The university's Institute for Democracy and Human Rights had organized the on-campus talk by the Dalai Lama during his visit in June but decided recently to move the event off campus.

The move came after the university warned the organizer against using its logo or allowing media coverage or entry to the event by Free Tibet activists, according to reports.

"The university 'withdrew its support,' I think are the words that are used," Stuart Rees, emeritus professor at the University of Sydney, told Australia's national public broadcaster ABC News.

"Now whether they withdrew their support because they didn't think he was an appropriate person to have intellectually or politically or whether they withdrew their support because of outside pressures, I'm not sure," he said.

ABC said it had obtained emails from the head of the Institute for Democracy and Human Rights to the university's vice chancellor, Michael Spence, confirming the decision "to withdraw our support for hosting His Holiness the Dalai Lama's planned speech at the university on June 18th."

"It will be moved to an off-campus location and no member of staff or associate of the IDHR will formally be involved in organizing that event."

The vice chancellor's reply exuded a sense of relief, according to ABC, saying the university has close ties with China.

'Financial ties'

Sydney University said in a statement it had never received an official request for the Dalai Lama to speak on campus.

The Australian newspaper quoted New South Wales Greens MP John Kaye as saying that the Dalai Lama had agreed to speak at the prestigious university during his June visit to Sydney.

But the university canceled the event “to protect its financial ties with the Chinese government,” Kaye said.

One report said the university canceled the visit to avoid damaging China ties, including funding for its cultural Confucius Institute.

"The only explanation for this shocking decision is that the University has caved in to pressure from China," Students for a Free Tibet, an advocacy group, said Friday as it launched a worldwide petition drive calling on the university and the Institute of Democracy and Human Rights "to immediately rectify their mistake."

The Dalai Lama, a Nobel laureate, gives numerous public speeches and university lectures every year.
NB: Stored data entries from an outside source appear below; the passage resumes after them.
DFT (r2SCAN) predicts that LaIn2S4 (Cmmm, No. 65) has an average volume per atom of 25 Å³/atom.
optPBE-vdW predicts that MoWNi4Si6 (Pm) has an average volume per atom of 13 Å³/atom.
PET-OMAD-S (machine-learned potential) predicts that Cu3Ag (C2/m, No. 12) has an average volume per atom of 13 Å³/atom.
DFT (r2SCAN) gives BaRa3F8 (Pm-3m, No. 221) an average volume per atom of 21 Å³/atom.
PET-OMAD-S (machine-learned potential) predicts that LiLaPd (P-62m, No. 189) has an average volume per atom of 22 Å³/atom.
DFT-PBEsol gives Mg6ZrSc7 (Amm2, No. 38) an average volume per atom of 23 Å³/atom.
DFT-PBEsol predicts that MoGaO4 (I41/a, No. 88) has an average volume per atom of 10 Å³/atom.
r2SCAN+rVV10 predicts that TiNi2 (P63/mmc, No. 194) has an average volume per atom of 12 Å³/atom.
DFT-PBEsol predicts that Hf3Ti2In (Cmmm, No. 65) has an average volume per atom of 20 Å³/atom.
optB88-vdW predicts that PdPt3Ge2 (Pmc21, No. 26) has an average volume per atom of 16 Å³/atom.
DFT (r2SCAN) predicts that Y3Sc3C2 (C2, No. 5) has an average volume per atom of 23 Å³/atom.
HSE06+D3 gives ZrBrClI2 (C2) an average volume per atom of 38 Å³/atom.
DFT-PBEsol gives CoAg (P3m1, No. 156) an average volume per atom of 14 Å³/atom.
DFT-PBEsol gives Mn4NiAuN2 (P-6m2, No. 187) an average volume per atom of 11 Å³/atom.
DFT-PBEsol gives Pt2Si3 (P63/mmc) an average volume per atom of 16 Å³/atom.
MACE-MPA-0 (machine-learned potential) gives EuAg2Si2 (Fmmm, No. 69) an average volume per atom of 20 Å³/atom. Experimentally, EuAg2Si2 (I4/mmm) has a volume of 19.48 Å³/atom (diffraction).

First-principles data

[rev-vdW-DF2 on r2SCAN+rVV10 geometries] one Fe atom on suspended single-layer 1T-TiS2 with a closest-spaced pair of V_S, one per face (remark: not checked against measurements; the empty opening is metastable): energy barrier for passing through the monolayer from its lowest-energy site = 1.66 eV
[r2SCAN ΔSCF] amorphous In-Ga-Zn oxide (In:Ga:Zn = 3:1:2), O atom (neighbours Zn at 1.89 Å (which has 4 O), In at 2.05 Å (4 O), In at 2.08 Å (5 O); 3.48 Å from the defect) at interstitial H (charge -1; as H on metal; nearest metals Zn at 1.7 Å, In at 2.0 Å, Ga at 2.9 Å, Zn at 2.9 Å and Zn at 3.2 Å) (remark: not checked against measurements; a learned potential made the glass; usually not the lowest form at this charge; without the cell's charged background, about 0.2 eV higher per unit of positive charge): O 1s binding energy relative to the average for oxygen in the defect-free film = -0.14 eV
[r2SCAN-D4/SMD//B3LYP-D4] the aqueous oxidation of the Si-Si bond of SiH2(OH)-SiH2OH (a cluster model of silicon) by HO2⁻, 3 further explicit waters, etchant at 1 mol/L, multistep oxidation (remark: this method missed its lab check): Δ‡G at 25 °C (greatest increase from the reactants or any preceding local minimum) = 30.7 kJ mol⁻¹, lg(k/s⁻¹) per bond from Eyring theory at 25 °C and c(etchant) = 1 mol/L = 7.4
[RPBE//rev-vdW-DF2] F–Si bond cleavage in adsorbed SiF on Rh(111), leaving F* and Si*: intrinsic activation energy of the surface step, from the adsorbed reactant = 2.08 eV
[scalar-relativistic ωB97M-V] isolated Kr⁰–Pt⁰ atom pair, pair energy minus the sum of the isolated-atom energies, lowest state found (remark: not checked against measurements; lacks spin-orbit coupling, which matters here): pair potential V(r) at r = 1.1 Å = 144.2 eV, pair potential V(r) at r = 1.2 Å = 91.28 eV, pair potential V(r) at r = 1.3 Å = 58.14 eV, pair potential V(r) at r = 1.4 Å = 36.99 eV, pair potential V(r) at r = 1.5 Å = 23.32 eV, pair potential V(r) at r = 1.6 Å = 14.45 eV
[BEEF-vdW on rev-vdW-DF2 geometries] clean (0001) facet of α-phase Al2O3, ordered monolayer of the sulfonic acid C4H10O3S (R-SO3H → RSO3* + H*, R = butyl, H* on a surface anion) (remark: this kind of calculation missed its lab check): optimal packing density among 2.56, 3.41 and 5.11 (lowest energy per molecule) = 3.41 molecules/nm²
[r2SCAN+rVV10] Hf0.5Zr0.5O2 in the orthorhombic Pbcn structure with 6.25% Te substitution on the cation sublattice, zero stress, one Hf15Zr15Te2O64 special quasirandom structure (SQS): effective coordination of Te atoms = 5.6, average length of bonds to Te = 2.129 Å, effective coordination of Hf atoms = 5.9, average length of bonds to Hf = 2.084 Å, effective coordination of Zr atoms = 5.8, average length of bonds to Zr = 2.096 Å
[RPBE + defect scattering theory] cubic Mo3Si (space group Pm-3n), off-center O on Mo's site (remark: not checked against measurements): residual resistivity increase per at.% of defects, dilute limit = 24.2 μΩ cm per at.%
[RPBE//rev-vdW-DF2] splitting of surface-bound MoO2Cl2 into adsorbed MoO2Cl and one chlorine adatom on the silicon-terminated (112) face of tetragonal MoSi2 precovered with 7.3 oxygen atoms per square nanometer, 1.24 nm² of surface per periodic cell (remark: the surface itself rearranges; an adsorbed state may be short-lived; it may split as it lands; the layer has a lower arrangement that the search missed; may include a further rebuilding of the surface): intrinsic activation energy of the surface step, from the adsorbed reactant = 0.15 eV
[transition-state theory on optB88-vdW//r2SCAN+rVV10] β-Si3N4(0001) with 6.0 OH and 6.0 NH per nm², carrying the product of O-H* + MoO2(acac)2 → O-MoO2(acac)* + Hacac, reaction MoO2(acac)* + H2 → MoHO(OH)(acac)*, 1.50 nm² cell, gas at 10 Pa (remark: not checked against measurements; the product can fall back, so it assumes a further step that takes 1 s; the slab has a lower form; with estimated vibrations): log10 of the net turnover frequency in s⁻¹ at 150 °C, neglecting competing reactions = -17.5, log10 of the net turnover frequency in s⁻¹ at 250 °C, neglecting competing reactions = -16.4, log10 of the net turnover frequency in s⁻¹ at 350 °C, neglecting competing reactions = -15.6, log10 of the net turnover frequency in s⁻¹ at 450 °C, neglecting competing reactions = -15.1
[ωB97M-V//ωB97X-D3(BJ)] gaseous PtCl3⁺, cation of: platinum trichloride: multiplicity of the electronic ground state = 1
[harmonic transition-state theory on RPBE//rev-vdW-DF2] SiH3SiH2(ads) → SiH3(ads) + SiH2(ads) on Ru(10-15) (remark: a lower path, on which other bonds change too, may exist): log10 of the reverse rate constant in s⁻¹ at 300 °C, per site at unit coverages = 4.3
[r2SCAN+rVV10] methylated a-SiO2 representing SiOCH, with surface densities of 2.8 nm⁻² for Si-CH3 and 1.4 nm⁻² for OH, reaction O-H* + MoO2Cl2 → O-MoO2Cl* + HCl at a full inhibitor layer of acetylacetone (enol) (bound by Hacac + OH* → C5H7O2* + H2O; 0.7 per nm²), cell footprint 1.45 nm² (remark: not checked against measurements; one patch of a glass that a learned potential made; the slab may have a lower form): ΔE_TS (vs. separated reactants) = 1.31 eV, activation barrier from the adsorbed state = 1.79 eV, reaction energy with the products still adsorbed, referenced to the separated reactants = 0.34 eV, ΔE_rxn (separated reactants → separated products) = 0.73 eV
[r2SCAN meta-GGA] amorphous InGaZnO4 of low density (5.24 g/cm³), Ga atom (neighbours O at 1.80, 1.81, 1.87 and 1.94 Å; nearest metal Zn at 2.84 Å), defect-free, quenched sample 1 (remark: not checked against measurements; a learned potential made the glass): initial-state Ga 1s core-level shift (CLS) from the mean Ga binding energy in the defect-free film = 0.19 eV
[B2GP-PLYP-D3(BJ)//ωB97X-D3(BJ)] the gas-phase ion-pair formation e⁻ + Hf(OtBu)4 → Hf(OtBu)3⁺ + OtBu⁻ + e⁻ (remark: not checked against measurements): thermochemical threshold at 0 K = 9.09 eV
[scalar-relativistic r2SCAN] Ir–Ir pair (neutral atoms, isolated), lowest-energy electronic solution found, interaction potential in units of the bare nucleus–nucleus Coulomb energy (remark: not checked against measurements): interatomic screening function at 0.45 Å separation = 0.0410, interatomic screening function at 0.5 Å separation = 0.0318, interatomic screening function at 0.6 Å separation = 0.0194, interatomic screening function at 0.7 Å separation = 0.0125, interatomic screening function at 0.8 Å separation = 0.00818, interatomic screening function at 0.9 Å separation = 0.00541
[r2SCAN-D4/SMD//B3LYP-D4] the aqueous cleavage of the Y-O bond of Y(OH)2(H2O)-OY(OH)2(H2O) (a cluster model of Y2O3) by OH⁻, 3 further explicit waters, etchant at 1 mol/L, hydrolysis (remark: this method missed its lab check; the change with temperature is unreliable; the metal has fewer neighbors than in many solids, so may react far more easily than its film; the metal may hold too few waters; ωB97M-V's barriers on metals are below measured ones; forms with a further bridge, which can be much lower, were left out): lg(k/s⁻¹) per bond from Eyring theory at 80 °C and c(etchant) = 1 mol/L = 8.3
[ωB97M-V/SMD//B3LYP-D4] the aqueous cleavage of the Si-H bond of Si(GeH3)(OH)2-H (a cluster model of SiGe) by HF2⁻, 3 further explicit waters, etchant at 1 mol/L, associative path (remark: this method missed its lab check): Δ‡G at 25 °C (greatest increase from the reactants or any preceding local minimum) = 54.2 kJ mol⁻¹, lg(k/s⁻¹) per bond from Eyring theory at 25 °C and c(etchant) = 1 mol/L = 3.3, Eyring log(k_2/M⁻¹ s⁻¹) per bond at 25 °C and infinite dilution = 3.3
[PBE0-D3(BJ)//ωB97X-D3(BJ)] reactant complex of the gas-phase reaction Mo(cyclo[CH2CHCHCHCHCHCH])(CO)2 + SiH(OSiH3)3 → MoH(cyclo[CH2CHCHCHCHCHCH])(Si(OSiH3)3)(CO)2, singlet; second reactant: a molecular model of a hydride; surface modeled: silica (remark: not checked against measurements): relative enthalpy at 298 K (vs. separated reactants) = -81.6 kJ mol⁻¹
[transition-state theory on r2SCAN+rVV10] Cl-passivated Si(110), reaction SiH2(g) + Cl* → SiH2Cl* (insertion in a surface bond) at a surface Si atom, cell cross-section 1.25 nm² parallel to the surface (remark: not checked against measurements; a structure isn't fully relaxed; includes the strain of a crowded layer): log10 r (r in s⁻¹ per free site), from the gas phase at 1 Torr and 400 °C = 1.4, log10 r (r in s⁻¹ per free site), from the gas phase at 1 Torr and 600 °C = 1.6, log10 r (r in s⁻¹ per free site), from the gas phase at 1 Torr and 800 °C = 1.7, log10 r (r in s⁻¹ per free site), from the gas phase at 1 Torr and 1000 °C = 1.8
[GGA-PBEsol] monoclinic HfO2 (space group P2_1/c), Na substituting for Hf, net charge -3 e: on-site force constant of Na along the softest direction = 5.2 eV/Å², on-site force constant of Na along the intermediate principal axis = 6.8 eV/Å², on-site IFC of Na (stiffest axis) = 7.5 eV/Å²
[r2SCAN+rVV10] clean Si-Co-Si trilayer-terminated CoSi2(111), surface Co atom (bonded to 7 Si, and to Al of the adsorbate; 0.6 Å below the adsorbate-free surface's top heavy atom; one of 3 alike) beside reacted AlEt3 (split into C2H5Al (on Co and Si) and 2 × C2H5 (on Si)), adsorbed at a surface density of 0.91 × 10¹⁴ per cm² (remark: other products may be lower): d_min(Co–Si) = 2.26 Å, d_max(Co–Si) = 2.36 Å, length of the Co-Al bond to the adsorbed species = 2.72 Å
[ωB97M-V without VV10//ωB97X-D3(BJ)] gaseous SiEt(NMe2), name: (dimethylamido)(ethyl)silicon (remark: not checked against measurements): mean electronic polarisability at zero frequency = 14.2 Å^3
[B2GP-PLYP-D3(BJ)//ωB97X-D3(BJ)] electron-induced loss of a singly charged oxygen cation from gas-phase VO2F leaving neutral VOF and 2 free electrons (remark: not checked against measurements): thermochemical threshold at 0 K = 19.84 eV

DFT results

VCr₇ (space group P4/mmm); PET-OMat-S (machine-learned potential); incompressibility: 216 GPa
WNb₂S₄Se₂ (space group P3m1), +3% biaxial strain in the (0001) plane; r²SCAN+D3(BJ); unit cell dimension a: 3.421 angstrom; c: 18.96 angstrom; calculated density: 5.668 g/cm3; average nearest-neighbor distance: 2.513 angstrom; minimum first-shell distance around W: 2.555 angstrom; maximum first-shell W–neighbour separation r_max: 2.555 angstrom
AgCu₃Au₃In (space group P6̄m2), at 9 GPa; WC; near-Fermi-level density of states (DOS, window half-width ≈ 0.2 eV): 0.231 states/eV per atom
TiVGe₂ (space group Pmm2); r2SCAN; maximum first-shell V–neighbour separation r_max: 2.932 angstrom
Ni2Ge3Si (space group Aem2), at 3 GPa; PBEsol; near-Fermi-level density of states (DOS, window half-width ≈ 0.4 eV): 0.348 states/eV per atom
Li₃TeS₃F (space group R3m); PBEsol; formation energy per atom: -1.20 eV/atom
KAsN₂ (space group Fd3̄m); r2SCAN; 50th-percentile optical transition energy: 7.856 eV
MnTiF₆ (space group Fm3̄m), -1.5% biaxial strain in the (111) plane; PBEsol (remark: doubtful: the differences between the cells may be largely numerical noise or rounding); orbital magnetic moment of the most magnetic element: -0.001 μB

Computed values

La8Ge5S (space group I-4, no. 82) / DFT (r2SCAN) / average net Bader charge per La atom: 1.36 e / average net Bader charge per Ge atom: -1.87 e / average net Bader charge per S atom: -1.49 e
MgCo3B2 (space group P6/mmm, no. 191) / DFT (r2SCAN) / average net Bader charge per Mg atom: 1.62 e / average net Bader charge per Co atom: -0.29 e / average net Bader charge per B atom: -0.37 e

"It's common knowledge that the Chinese government routinely tries to coerce these institutions into canceling the event and blocking the Dalai Lama," Tendor, Executive Director of Students for a Free Tibet, said in a statement.

"While most refuse to kowtow to China's pressure in order to maintain their commitment to academic freedom, the University of Sydney appears to have caved in," he said.

"A university without academic freedom is not a university at all. In stopping this talk, Sydney University has put the interest of the Chinese government over that of its students and stakeholders.”

China calls the Dalai Lama a dangerous separatist, or "splittist," and frowns on overseas travel by the spiritual leader, who fled Tibet to India after a failed national revolt against Chinese occupation in 1959.

The Dalai Lama, who is currently on a visit to Northern Ireland, said Friday that peace and reconciliation remain critical for a resolution to the Tibetan issue.

To a suggestion at a forum that people can become tired of working for peace and reconciliation, the Dalai Lama said "this kind of work is not a matter of choice, but something we have to do," according to a report on his personal website.

"As he frequently tells Tibetans, in the long run the people we are in conflict with are the people we have to live with side by side, so we have to find a peaceful solution," the report said.

"In such situations, resorting to violence is like suicide. Taking a more realistic and holistic view can give us a more positive perspective, whereas getting caught up in the destructive emotions of anger, hatred and fear create unhappiness and bring nothing positive."